2D gaussian distribution does not sum to one?

Question

I built a wrapped bivariate gaussian distribution in Python using the equation given here: http://www.aos.wisc.edu/~dvimont/aos575/Handouts/bivariate_notes.pdf However, I don't understand why my distribution fails to sum to 1 despite having incorporated a normalization constant.

For a U x U lattice,

import numpy as np
from math import *

U = 60
m = np.arange(U)
i = m.reshape(U,1)
j = m.reshape(1,U)

sigma = 0.1
ii = np.minimum(i, U-i)
jj = np.minimum(j, U-j)
norm_constant = 1/(2*pi*sigma**2)
xmu = (ii-0)/sigma; ymu = (jj-0)/sigma
rhs = np.exp(-.5 * (xmu**2 + ymu**2))
ker = norm_constant * rhs

>> ker.sum() # area of each grid is 1 
15.915494309189533

I'm certain there's fundamentally missing in the way I'm thinking about this and suspect that some sort of additional normalization is needed, although I can't reason my way around it.

UPDATE:

Thanks to others' insightful suggestions, I rewrote my code to apply L1 normalization to kernel. However, it appears that, in the context of 2D convolution via FFt, keeping the range as [0, U] is able to still return a convincing result:

U = 100
Ukern = np.copy(U)
#Ukern = 15

m = np.arange(U)
i = m.reshape(U,1)
j = m.reshape(1,U)

sigma = 2.
ii = np.minimum(i, Ukern-i)
jj = np.minimum(j, Ukern-j)
xmu = (ii-0)/sigma; ymu = (jj-0)/sigma
ker = np.exp(-.5 * (xmu**2 + ymu**2))
ker /= np.abs(ker).sum()

''' Point Density '''
ido = np.random.randint(U, size=(10,2)).astype(np.int)
og = np.zeros((U,U))
np.add.at(og, (ido[:,0], ido[:,1]), 1)

''' Convolution via FFT and inverse-FFT '''
v1 = np.fft.fft2(ker)
v2 = np.fft.fft2(og)
v0 = np.fft.ifft2(v2*v1)
dd = np.abs(v0)

plt.plot(ido[:,1], ido[:,0], 'ko', alpha=.3)
plt.imshow(dd, origin='origin')
plt.show()

On the other hand, sizing the kernel using the commented-out line gives this incorrect plot:

I don't fully understand why you need the `np.minimum(i, U-i)`. What are you trying to achieve there? — Praveen, Jan 11 '16 at 10:24
@Praveen imaluengo was correct when suspecting that I'm trying to build a Gaussian kernel -- it represents individual movement range and I convolve it with discrete population distribution to get an estimate of the population density surface. The minimum function sets the peak of the kernel at the origin, and the kernel value decreases with distance to the origin. Therefore, "wrapping" implies that the kernel "wraps" around the UxU lattice edges, resulting in a plot with semicircles in four corners. — neither-nor, Jan 11 '16 at 19:44

Imanol Luengo · Answer 1 · 2016-01-11T11:11:54.640

5

NOTE: As stated in the comments bellow, this solution is only valid if you are trying to build a gaussian convolution kernel (or gaussian filter) for image processing purposes. It is not a properly normalized gaussian density function, but it is the form that is used to remove gaussian noise from images.

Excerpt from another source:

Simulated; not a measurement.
{"formula": "Be4B6O12S", "space_group": "I-43m", "property": "relaxed structure and formation energy", "method": {"name": "r²SCAN", "program": "dft", "known_error": "On oxides and halides in our tests, it missed measured formation enthalpies by 0.07 eV per atom and volumes by 1% on average. Its competing phases and elements may have used any of our builds. Put on one zero, their energies agreed within 0.13 meV per atom in nine of ten, but about one magnetic run in fifty ended in another state."}, "notes": ["A learned potential took the relaxation's first steps, and DFT finished it. No distortion of lower symmetry was looked for, except any that an order of spins or orbitals brings, so the crystal may be unstable against one.", "The hull is built from a list of measured and predicted phases of these elements, in the same method. Most of those were relaxed by a learned potential and then loosely by DFT, which in a few left the potential's cell as it was.", "Our list of phases has no other structure of this formula, so none was compared.", "The gap in r²SCAN is typically 20 to 30% too narrow, by our tests."], "structure": {"cell": {"a": 7.159}, "sites": [["Be", "8c", 0.1755, 0.1755, 0.1755], ["B", "12d", 0.25, 0.5, 0], ["O", "24g", 0.1367, 0.1367, 0.3973], ["S", "2a", 0, 0, 0]], "relaxed_in": "r²SCAN", "before_relaxation": {"source": "a guess, made by putting other elements into another crystal's structure, and relaxing or resizing it with learned potentials", "space_group": "I-43m", "cell": {"a": 7.163}, "sites": [["Be", "8c", 0.1756, 0.1756, 0.1756], ["B", "12d", 0.25, 0.5, 0], ["O", "24g", 0.1367, 0.1367, 0.3977], ["S", "2a", 0, 0, 0]]}}, "values": {"formation_energy_eV_per_atom": -2.624, "energy_above_hull_meV_per_atom": 0, "cohesive_energy_eV_per_atom": 6.51, "band_gap_eV": 8.24, "gap_is_direct": true, "least_direct_gap_eV": 8.24, "density_g_per_cm3": 2.94, "volume_Å3_per_atom": 7.98, "magnetic_order": "none", "dimensions_of_bonding": 3, "is_polar": false, "nearest_neighbours_Å": {"B–O": 1.47, "Be–O": 1.64, "Be–S": 2.18}, "neighbours": {"Be": "3 O at 1.64 Å and 1 S at 2.18 Å [BeO₃S tetrahedron]", "B": "4 O at 1.47 Å", "O": "2 B at 1.47 Å (119° apart) and 1 Be at 1.64 Å", "S": "4 Be at 2.18 Å"}, "shortest_distances_of_other_pairs_Å": {"Be–Be": 3.55}, "lowest_mixture_of_other_formulas": [{"formula": "BeB2O4", "space_group": "R-3", "share_of_atoms": 0.812, "formation_energy_eV_per_atom": -2.705, "structure_is_from": "our own calculations"}, {"formula": "BeO", "space_group": "P6_3mc", "share_of_atoms": 0.116, "formation_energy_eV_per_atom": -2.978, "structure_is_from": "the Materials Project"}, {"formula": "B2S3", "space_group": "Cm", "share_of_atoms": 0.072, "formation_energy_eV_per_atom": -0.5, "structure_is_from": "our own calculations"}], "energy_above_that_mixture_meV_per_atom": -47}, "notes_on_the_results": {"notes": ["Through its 3 O and 1 S, Be shares corners with 3 Be (Be–S–Be 109°) and 6 B. Through its 4 O, B shares corners with 4 Be and 4 B (B–O–B 119°).", "The formation energy is relative to hcp Be, α-rhombohedral B, O₂ molecules and orthorhombic S₈.", "The relaxed crystal is itself among the listed phases, one built by analogy with a form of Zn₄B₆O₁₂S.", "No moments survive from a start with parallel spins.", "The band gap is direct, at Γ."]}, "run_times": {"relaxation_and_ground_state": ["The learned potential PET-MAD, first guess at the structure, which DFT may not use (23 atoms): 16 s on 4 vCPUs (Intel Xeon).", "r²SCAN single point, 2 runs (23 atoms): 15 s (6×6×6 k-mesh) and 16 s (4×4×4 k-mesh, spin-polarised) on 4 vCPUs (Intel Xeon).", "r²SCAN relaxation (23 atoms, 4×4×4 k-mesh, 5 steps): 14 s on 4 vCPUs (Intel Xeon).", "r²SCAN single point with band energies, 2 runs (23 atoms, 4×4×4 k-mesh): 12 s (bands at 11 k-points) and 21 s (bands at 33 k-points) on 4 vCPUs (Intel Xeon).", "Together these used 6.3 vCPU-minutes."]}}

You are missing the L1 normalization:

ker /= np.abs(ker).sum()

Which will make your kernel behave like an actual density function. Since the grid you have can vary a lot in the magnitude of its values, the above normalization step is needed.

In fact, the gaussian nornalization constant you have could be ommited to just use the L1 norm above. If I'm not worng, you are trying to create a gaussian convolution, and th above is the usual normalization tecnique applied to it.

Your second mistake, as @Praveen has stated, is that you need to sample the grid from [-U//2, U//2]. You can do that as:

i, j = np.mgrid[-U//2:U//2+1, -U//2:U//2+1]

Last, if what you are trying to do is to build a gaussian filter, the size of the kernel is usually estimated from sigma (to avoid zeroes far from the centre) as U//2 <= t * sigma, where t is a truncation parameter usually set t=3 or t=4.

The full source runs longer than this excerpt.